▶ [TO DO]:
According to the article below on Sydney's first Rugby club, at which college was Rugby football first played in the Australian colonies?

▶ [EXTRACT PROVIDED]:
----------

The Sydney University FC undeniably played an important role in Rugby, but its status as being founded as a club in 1863 and the birthplace of Australian Rugby are doubtful. Wallaroo FC has a stronger claim as Sydney’s first true Rugby club.

While newspapers show that in 1865 the students at the University of Sydney were playing football games among themselves, and one match against a football club, they did not formally constitute a club until 1871—the year after the founding of the Wallaroo FC in 1870.
Today, Sydney University Football Club (SUFC) is recognised as the oldest surviving Rugby club in Australia. However, Sydney’s true Rugby pioneer was Wallaroo FC. Founded as Sydney’s first dedicated Rugby club, Wallaroo provided the decisive leadership that established the game in Australia, anchored the creation of its governing body in NSW, and adopted England’s Rugby Union playing laws in their entirety. By contrast the SUFC dithered over which football code it wanted to play until the 1880s.
THE FIRST RUGBY CLUB
The claim that SUFC was founded in 1863 is one of Australian sport’s most enduring myths. While SUFC is undeniably the oldest surviving Rugby club in the country, contemporary evidence reveals that the title of Sydney’s first true Rugby club belongs to Wallaroo FC, founded in 1870.
Rugby football was first played in the Australian colonies at Christ’s College in Tasmania in the late 1840s [link], and in Victoria during the 1850s, notably through clubs such as South Yarra [link]. Neither of these though have any continued lineage to today’s Australian Rugby scene.
THE 1863 GHOST DATE
Despite the “1863” on SUFC’s badge, contemporary newspapers contain no mention of a University football club in the 1860s at all. The University in the early 1860s simply lacked the student numbers necessary for two in-house Rugby teams.
While it is not disputed that there was a University football team in 1865, when Sydney newspapers listed the city’s established clubs, the University was tellingly absent. These sides were consistently described as “undergraduates” or a “team.” As such the footballers had not yet formed as a club, nor were they regarded as a club (at most a social club or group within the University).
“A football club, the first in the colony, has recently been formed and named the Sydney Football Club.”
— The Illustrated Sydney News, 15 July 1865
“The only clubs at present formed for its promotion are the Sydney and the Australian (the latter in connection with the cricket club of that name).”
— Bells Life in Sydney, 22 July 1865
“A game of football was played on the University grounds on Saturday last, between the Sydney Football Club and members of the University.”
— The Sydney Morning Herald, 26 August 1865
“…a match between the Sydney Club and the University, these sides met on Saturday afternoon, on the University ground. Mr. Howitt led the Sydney Club, and Mr. Thomson the University men.”
— The Sydney Morning Herald, 3 August 1868
SUFC’s claim to antiquity didn’t begin until 1876, when they retrospectively dated the club to 1865, relying on newspaper reports of games having been played, but no evidence of a club.
“The committee of the University Club, in presenting this their eleventh annual report…the club both as regards the number of members and strength in the field has never been surpassed during the eleven years of its existence.”
— The Sydney Morning Herald, 8 April 1876
The further jump to 1863 remains entirely unsupported by history. Tellingly, when the founding was back-dated to 1865, no one came forward to correct it to 1863.

----------

▶ [INFORMATION SHOWN]:
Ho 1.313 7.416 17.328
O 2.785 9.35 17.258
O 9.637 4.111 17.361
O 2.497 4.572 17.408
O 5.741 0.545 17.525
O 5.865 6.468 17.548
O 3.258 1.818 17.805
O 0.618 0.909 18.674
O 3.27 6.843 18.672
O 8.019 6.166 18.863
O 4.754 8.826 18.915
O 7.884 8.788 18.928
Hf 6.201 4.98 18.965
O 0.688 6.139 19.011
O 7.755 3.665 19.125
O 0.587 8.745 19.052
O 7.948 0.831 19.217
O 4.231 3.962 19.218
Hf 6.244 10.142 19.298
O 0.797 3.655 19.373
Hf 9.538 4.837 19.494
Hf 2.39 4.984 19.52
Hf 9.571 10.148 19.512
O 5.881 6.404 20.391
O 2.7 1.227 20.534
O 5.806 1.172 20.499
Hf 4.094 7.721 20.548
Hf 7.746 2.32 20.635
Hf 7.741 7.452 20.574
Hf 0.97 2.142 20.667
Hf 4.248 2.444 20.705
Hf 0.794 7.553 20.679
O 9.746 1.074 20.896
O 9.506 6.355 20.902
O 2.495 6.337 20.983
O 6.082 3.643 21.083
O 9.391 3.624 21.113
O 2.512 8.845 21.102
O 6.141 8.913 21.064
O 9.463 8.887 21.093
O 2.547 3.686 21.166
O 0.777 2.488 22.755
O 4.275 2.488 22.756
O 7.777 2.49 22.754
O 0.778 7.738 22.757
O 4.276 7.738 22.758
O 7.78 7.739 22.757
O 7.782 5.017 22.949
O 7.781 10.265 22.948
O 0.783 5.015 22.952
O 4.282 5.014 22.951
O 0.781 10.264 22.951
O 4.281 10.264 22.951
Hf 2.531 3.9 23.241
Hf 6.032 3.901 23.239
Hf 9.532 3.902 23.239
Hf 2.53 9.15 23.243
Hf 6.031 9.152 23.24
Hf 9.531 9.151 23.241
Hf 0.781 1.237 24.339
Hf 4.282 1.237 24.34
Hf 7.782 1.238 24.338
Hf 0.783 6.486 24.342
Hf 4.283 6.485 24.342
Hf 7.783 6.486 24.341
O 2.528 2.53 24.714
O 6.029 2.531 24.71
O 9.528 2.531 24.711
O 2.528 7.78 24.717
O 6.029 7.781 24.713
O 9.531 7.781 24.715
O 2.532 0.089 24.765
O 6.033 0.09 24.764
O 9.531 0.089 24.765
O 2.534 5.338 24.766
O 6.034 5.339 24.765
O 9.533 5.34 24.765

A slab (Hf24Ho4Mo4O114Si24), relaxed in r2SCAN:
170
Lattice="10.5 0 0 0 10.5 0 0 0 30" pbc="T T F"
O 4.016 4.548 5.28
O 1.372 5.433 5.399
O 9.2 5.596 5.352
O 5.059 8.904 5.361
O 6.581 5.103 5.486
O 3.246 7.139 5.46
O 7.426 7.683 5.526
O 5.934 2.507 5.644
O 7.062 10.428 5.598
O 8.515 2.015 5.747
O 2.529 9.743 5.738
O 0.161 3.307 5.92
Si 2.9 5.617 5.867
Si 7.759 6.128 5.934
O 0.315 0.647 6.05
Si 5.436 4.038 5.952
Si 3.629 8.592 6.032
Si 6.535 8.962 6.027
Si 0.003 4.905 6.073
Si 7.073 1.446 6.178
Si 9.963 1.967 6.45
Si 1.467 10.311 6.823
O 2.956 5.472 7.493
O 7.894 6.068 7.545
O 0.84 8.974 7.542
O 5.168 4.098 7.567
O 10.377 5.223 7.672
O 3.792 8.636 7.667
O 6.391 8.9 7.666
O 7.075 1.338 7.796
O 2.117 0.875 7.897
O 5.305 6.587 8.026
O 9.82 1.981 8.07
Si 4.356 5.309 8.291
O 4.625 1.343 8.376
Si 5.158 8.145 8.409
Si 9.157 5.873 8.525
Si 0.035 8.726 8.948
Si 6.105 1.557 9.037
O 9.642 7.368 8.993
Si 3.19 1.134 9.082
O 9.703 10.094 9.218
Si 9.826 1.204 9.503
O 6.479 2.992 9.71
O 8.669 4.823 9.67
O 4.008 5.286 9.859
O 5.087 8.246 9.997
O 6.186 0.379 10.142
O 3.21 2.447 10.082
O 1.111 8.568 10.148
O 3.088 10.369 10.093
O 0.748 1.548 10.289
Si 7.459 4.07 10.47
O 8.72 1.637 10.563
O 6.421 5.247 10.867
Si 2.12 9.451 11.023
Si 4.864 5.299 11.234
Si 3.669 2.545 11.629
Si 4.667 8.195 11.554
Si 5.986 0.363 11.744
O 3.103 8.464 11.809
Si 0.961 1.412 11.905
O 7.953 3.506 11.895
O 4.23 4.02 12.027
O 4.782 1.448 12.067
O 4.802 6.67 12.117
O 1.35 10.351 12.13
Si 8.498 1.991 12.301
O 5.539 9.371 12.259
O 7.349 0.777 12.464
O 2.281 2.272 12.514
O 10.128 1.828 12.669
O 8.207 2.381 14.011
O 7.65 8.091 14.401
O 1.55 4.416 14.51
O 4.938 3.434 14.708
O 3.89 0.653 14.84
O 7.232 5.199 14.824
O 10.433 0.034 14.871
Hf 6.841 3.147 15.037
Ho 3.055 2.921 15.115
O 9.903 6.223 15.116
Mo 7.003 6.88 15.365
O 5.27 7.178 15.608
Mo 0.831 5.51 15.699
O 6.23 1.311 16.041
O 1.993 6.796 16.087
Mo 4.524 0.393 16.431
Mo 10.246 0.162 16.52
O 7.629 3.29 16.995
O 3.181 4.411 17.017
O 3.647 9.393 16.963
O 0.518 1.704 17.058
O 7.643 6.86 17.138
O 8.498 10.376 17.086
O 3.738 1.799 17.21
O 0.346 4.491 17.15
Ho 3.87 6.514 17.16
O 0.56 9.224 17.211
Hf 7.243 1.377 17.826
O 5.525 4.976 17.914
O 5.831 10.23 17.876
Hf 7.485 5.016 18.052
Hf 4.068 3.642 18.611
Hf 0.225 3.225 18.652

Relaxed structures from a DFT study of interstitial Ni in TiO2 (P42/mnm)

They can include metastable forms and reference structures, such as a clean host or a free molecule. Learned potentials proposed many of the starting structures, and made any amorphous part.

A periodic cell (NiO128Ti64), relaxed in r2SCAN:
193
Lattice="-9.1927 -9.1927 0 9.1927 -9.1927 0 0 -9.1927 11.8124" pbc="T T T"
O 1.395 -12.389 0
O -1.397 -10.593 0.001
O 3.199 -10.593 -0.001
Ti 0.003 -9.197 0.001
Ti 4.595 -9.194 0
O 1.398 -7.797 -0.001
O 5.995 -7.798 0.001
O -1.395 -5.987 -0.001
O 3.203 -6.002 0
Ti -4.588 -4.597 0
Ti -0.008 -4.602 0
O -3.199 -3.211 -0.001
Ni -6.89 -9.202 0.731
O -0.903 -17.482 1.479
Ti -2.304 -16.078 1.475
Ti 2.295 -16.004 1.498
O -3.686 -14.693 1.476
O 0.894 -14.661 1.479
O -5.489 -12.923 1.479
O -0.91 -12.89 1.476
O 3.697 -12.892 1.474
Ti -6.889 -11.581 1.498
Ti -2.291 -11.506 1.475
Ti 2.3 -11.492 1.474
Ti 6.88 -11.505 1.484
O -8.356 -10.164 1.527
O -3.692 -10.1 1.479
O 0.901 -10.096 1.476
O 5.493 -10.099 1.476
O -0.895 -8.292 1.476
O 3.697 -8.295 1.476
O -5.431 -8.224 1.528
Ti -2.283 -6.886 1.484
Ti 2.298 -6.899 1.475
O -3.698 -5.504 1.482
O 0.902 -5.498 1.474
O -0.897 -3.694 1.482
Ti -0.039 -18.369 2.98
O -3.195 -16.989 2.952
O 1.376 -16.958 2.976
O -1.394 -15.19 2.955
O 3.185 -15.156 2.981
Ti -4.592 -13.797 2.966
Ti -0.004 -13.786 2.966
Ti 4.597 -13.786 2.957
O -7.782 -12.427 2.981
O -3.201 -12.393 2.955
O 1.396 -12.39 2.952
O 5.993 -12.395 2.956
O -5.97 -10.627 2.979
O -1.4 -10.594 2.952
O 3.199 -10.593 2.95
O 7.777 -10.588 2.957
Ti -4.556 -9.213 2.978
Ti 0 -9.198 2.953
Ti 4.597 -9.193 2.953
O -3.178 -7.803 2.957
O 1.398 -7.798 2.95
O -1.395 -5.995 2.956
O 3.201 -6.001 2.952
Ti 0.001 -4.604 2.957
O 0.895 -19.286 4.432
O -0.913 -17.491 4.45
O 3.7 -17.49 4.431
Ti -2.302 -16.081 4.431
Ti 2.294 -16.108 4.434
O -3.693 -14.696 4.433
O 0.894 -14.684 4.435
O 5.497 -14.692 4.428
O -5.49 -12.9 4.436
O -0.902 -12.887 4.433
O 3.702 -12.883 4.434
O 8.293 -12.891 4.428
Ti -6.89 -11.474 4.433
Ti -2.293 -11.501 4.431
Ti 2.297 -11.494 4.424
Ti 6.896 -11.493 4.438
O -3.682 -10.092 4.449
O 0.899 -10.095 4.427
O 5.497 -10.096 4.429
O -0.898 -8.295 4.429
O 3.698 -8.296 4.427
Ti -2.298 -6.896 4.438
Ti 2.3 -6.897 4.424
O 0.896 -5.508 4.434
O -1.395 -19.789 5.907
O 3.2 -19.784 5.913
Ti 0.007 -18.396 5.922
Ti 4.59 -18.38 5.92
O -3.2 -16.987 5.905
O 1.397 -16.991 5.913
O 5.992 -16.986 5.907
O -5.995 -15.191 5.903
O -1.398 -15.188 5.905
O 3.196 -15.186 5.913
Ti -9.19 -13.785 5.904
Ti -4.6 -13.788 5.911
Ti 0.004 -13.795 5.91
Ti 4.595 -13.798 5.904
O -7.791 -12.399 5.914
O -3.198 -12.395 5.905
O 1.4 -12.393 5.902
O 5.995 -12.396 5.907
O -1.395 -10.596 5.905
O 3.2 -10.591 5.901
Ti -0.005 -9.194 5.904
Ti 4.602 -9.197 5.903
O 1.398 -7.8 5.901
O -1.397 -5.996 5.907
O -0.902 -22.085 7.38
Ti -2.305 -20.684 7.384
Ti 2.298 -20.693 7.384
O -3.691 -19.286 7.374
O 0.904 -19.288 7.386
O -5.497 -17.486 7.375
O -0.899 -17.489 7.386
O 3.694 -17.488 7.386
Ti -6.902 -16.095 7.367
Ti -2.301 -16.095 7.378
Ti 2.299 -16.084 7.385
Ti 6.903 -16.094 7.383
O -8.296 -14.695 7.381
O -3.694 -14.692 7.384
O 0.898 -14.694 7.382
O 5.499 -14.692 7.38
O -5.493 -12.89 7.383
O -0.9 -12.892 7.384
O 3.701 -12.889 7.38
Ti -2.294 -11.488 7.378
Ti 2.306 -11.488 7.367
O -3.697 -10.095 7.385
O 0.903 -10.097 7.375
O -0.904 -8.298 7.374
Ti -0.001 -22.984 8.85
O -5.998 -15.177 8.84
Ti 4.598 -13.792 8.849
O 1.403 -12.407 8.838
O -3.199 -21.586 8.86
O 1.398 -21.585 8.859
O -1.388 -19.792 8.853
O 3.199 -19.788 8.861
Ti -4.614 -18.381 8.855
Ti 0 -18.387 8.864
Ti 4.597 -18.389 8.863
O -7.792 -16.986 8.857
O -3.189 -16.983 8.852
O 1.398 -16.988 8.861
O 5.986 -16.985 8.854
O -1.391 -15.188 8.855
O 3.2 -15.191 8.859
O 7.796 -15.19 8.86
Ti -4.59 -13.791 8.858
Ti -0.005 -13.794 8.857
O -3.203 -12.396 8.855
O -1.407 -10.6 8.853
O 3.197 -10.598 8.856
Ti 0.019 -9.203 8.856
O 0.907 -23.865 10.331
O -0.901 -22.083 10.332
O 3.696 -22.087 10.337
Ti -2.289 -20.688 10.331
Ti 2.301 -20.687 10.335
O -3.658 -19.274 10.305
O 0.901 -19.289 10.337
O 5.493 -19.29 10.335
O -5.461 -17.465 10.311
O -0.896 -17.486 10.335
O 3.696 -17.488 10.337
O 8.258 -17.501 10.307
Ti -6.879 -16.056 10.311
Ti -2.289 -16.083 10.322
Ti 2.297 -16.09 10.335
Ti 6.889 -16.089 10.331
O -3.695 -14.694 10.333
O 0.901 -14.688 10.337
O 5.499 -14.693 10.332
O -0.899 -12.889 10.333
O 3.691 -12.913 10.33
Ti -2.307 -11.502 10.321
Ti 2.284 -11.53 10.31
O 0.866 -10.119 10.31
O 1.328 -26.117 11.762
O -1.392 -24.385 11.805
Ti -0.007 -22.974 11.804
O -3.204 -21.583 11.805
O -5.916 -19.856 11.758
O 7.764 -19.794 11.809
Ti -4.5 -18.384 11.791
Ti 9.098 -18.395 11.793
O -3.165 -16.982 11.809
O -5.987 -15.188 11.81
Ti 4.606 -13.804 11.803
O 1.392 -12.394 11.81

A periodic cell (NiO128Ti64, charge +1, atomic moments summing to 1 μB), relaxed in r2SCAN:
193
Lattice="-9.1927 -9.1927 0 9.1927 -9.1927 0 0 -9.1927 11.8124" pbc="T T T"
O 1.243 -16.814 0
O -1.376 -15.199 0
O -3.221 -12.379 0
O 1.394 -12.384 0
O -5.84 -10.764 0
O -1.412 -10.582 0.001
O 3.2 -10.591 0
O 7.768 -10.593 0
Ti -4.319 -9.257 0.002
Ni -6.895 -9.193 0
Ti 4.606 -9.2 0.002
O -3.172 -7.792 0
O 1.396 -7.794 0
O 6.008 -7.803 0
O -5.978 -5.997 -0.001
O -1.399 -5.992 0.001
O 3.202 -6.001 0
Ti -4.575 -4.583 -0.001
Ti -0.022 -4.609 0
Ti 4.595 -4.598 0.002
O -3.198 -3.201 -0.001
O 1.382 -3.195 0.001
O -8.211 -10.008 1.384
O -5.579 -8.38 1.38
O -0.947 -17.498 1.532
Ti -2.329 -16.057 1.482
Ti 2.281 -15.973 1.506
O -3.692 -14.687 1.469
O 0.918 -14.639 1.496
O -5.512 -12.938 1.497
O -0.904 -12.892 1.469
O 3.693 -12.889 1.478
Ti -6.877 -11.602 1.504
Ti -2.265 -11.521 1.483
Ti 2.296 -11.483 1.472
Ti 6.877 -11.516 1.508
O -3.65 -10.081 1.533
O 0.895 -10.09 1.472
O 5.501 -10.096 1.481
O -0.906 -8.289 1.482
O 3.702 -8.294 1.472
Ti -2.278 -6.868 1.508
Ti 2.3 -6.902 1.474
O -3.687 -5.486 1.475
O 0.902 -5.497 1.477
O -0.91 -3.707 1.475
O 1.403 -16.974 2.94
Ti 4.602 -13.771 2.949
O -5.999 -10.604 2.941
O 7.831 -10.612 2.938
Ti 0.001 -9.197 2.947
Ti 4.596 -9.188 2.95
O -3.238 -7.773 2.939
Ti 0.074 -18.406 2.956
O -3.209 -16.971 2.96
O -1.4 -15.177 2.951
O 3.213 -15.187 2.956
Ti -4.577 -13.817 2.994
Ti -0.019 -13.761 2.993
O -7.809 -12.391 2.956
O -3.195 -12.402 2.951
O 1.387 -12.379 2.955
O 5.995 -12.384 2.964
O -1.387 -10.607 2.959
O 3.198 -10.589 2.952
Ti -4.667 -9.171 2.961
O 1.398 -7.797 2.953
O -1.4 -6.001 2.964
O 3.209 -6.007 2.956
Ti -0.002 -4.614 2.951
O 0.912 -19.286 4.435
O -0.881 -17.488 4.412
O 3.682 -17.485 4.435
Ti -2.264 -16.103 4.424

----------

▶ [SOLUTION TO THIS EXERCISE]:
Christ's College in Tasmania